* Task *
Please list the four organisers named in the workshop page below.

* Page text *
-------

Physics for AI Workshop

Physics for AI Workshop

 

This three-day workshop will be held in Oxford from 19 to 21 March, focusing on the interplay between Machine Learning (ML) and Quantum Field Theory (QFT).

Venue: Mathematical Institute, Andrew Wiles Building, Room L4

This event is funded through the Laboratory for AI Security Research (LASR) partnership.

To register, please complete this form.

Organisers: Andrei Constantin, Ard Louis, Andre Lukas, and Shivaji Sondhi

Wednesday, 19 March

Thursday, 20 March

Friday, 21 March

Expand All

 

Lecture 1 (Jim Halverson): Field Theory for ML

This lecture begins with an elementary introduction to machine learning, and why field theoretic language and structure naturally emerge when considering the statistics and dynamics of neural networks. Moving on to detailed results in their statistics, I will explain when and why neural networks behave as generalised free fields (Gaussian processes) in certain large-N limits, and how 1/N corrections yield non-Gaussian processes that turn on interactions in the field theory. Finally, I will explain why certain two-point functions (e.g., neural tangent kernel) govern the gradient descent dynamics of certain neural networks, an associated shortcoming from the learning perspective, and different scaling limits that exhibit feature learning.

Lecture 2 (Dimitrios Bachtis): Disorder, phase transitions, and quantum field-theoretic machine learning

Recent advances at the intersection of physics and computer science have further solidified the cross-fertilization between these two research fields. In this lecture, we will first establish an intuitive connection between prototypical disordered systems and a class of Hamiltonian-based neural networks. We will discuss how condensed matter systems, disordered models, discretized quantum field theories, and probabilistic neural networks can be unified under a common mathematical framework, namely that of Markov random fields.  An explicit derivation of a φ4 neural network and a φ4 multi-agent system will then be followed by applications of quantum field-theoretic and statistical-mechanical machine learning algorithms. Relations between probabilistic machine learning and mathematical aspects of quantum field theory will be briefly accounted for. Finally, we will review symmetry-breaking second-order phase transitions which describe the learning process of neural networks and we will conclude by highlighting emergent universality classes of probabilistic machine learning algorithms.

Talk 1 (Daniel Kunin): An Introduction to the Learning Dynamics of Neural Networks: Conservation Laws, Implicit Biases, and Feature Learning

The success of neural networks is often attributed to their ability to extract task-relevant features from data through training, yet a precise understanding of this process remains elusive. In this talk, I will explore the learning dynamics of neural networks, focusing on when and how they learn features. I will first review foundational work on linear neural networks, showing how the parameter initialization scale determines the degree of feature learning -- large scales result in a "kernel regime" that stays close to initialization, while small scales lead to an "active regime," traversing between saddle points. This analysis will leverage how continuous symmetries in the model's architecture leads to conserved quantities under gradient flow -- a result analogous to Noether's theorem. I will also discuss how these insights can be derived through a mirror flow analysis in function space, a common strategy used to derive implicit bias results in the literature. In the last part of my talk, I will present ongoing work studying the learning dynamics of neural networks trained to perform modular addition. Through this minimal model we will see how neural networks initialized in an active regime incrementally learn functions of increasing complexity leading to a simplicity bias that aids generalization.

-------

* Data *
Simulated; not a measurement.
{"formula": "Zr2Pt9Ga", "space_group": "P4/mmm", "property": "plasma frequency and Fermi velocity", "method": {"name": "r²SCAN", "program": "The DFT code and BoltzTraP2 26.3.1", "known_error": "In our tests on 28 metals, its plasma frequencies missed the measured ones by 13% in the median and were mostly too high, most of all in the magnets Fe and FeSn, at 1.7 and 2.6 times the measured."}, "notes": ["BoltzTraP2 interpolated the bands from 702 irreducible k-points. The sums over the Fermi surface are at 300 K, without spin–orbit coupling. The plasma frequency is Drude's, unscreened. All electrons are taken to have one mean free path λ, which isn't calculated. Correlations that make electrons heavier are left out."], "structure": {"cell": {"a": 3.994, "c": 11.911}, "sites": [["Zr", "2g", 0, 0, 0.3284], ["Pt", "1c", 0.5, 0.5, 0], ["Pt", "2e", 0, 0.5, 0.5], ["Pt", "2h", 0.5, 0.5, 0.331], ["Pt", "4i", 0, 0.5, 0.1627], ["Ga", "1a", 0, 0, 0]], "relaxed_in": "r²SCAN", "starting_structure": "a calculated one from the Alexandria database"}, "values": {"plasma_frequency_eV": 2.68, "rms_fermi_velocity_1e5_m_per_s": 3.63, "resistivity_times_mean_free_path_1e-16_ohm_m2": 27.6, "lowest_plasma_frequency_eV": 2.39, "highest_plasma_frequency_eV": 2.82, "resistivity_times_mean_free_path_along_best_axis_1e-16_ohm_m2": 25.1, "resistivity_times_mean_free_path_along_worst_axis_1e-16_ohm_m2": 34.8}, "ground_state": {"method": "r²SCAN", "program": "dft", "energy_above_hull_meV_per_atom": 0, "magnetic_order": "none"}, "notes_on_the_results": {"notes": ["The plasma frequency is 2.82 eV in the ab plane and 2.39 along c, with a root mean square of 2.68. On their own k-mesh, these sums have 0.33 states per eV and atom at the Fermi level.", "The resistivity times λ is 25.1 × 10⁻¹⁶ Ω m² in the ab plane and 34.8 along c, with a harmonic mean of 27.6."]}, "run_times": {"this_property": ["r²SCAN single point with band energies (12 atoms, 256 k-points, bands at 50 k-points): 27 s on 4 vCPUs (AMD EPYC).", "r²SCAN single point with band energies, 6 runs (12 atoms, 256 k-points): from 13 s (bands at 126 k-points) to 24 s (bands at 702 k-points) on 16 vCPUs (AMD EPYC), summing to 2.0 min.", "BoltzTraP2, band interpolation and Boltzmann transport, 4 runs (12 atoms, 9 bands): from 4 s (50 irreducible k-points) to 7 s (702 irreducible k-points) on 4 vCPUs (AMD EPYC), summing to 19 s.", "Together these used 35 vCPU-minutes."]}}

-------

* Task answer *
Andrei Constantin, Ard Louis, Andre Lukas, and Shivaji Sondhi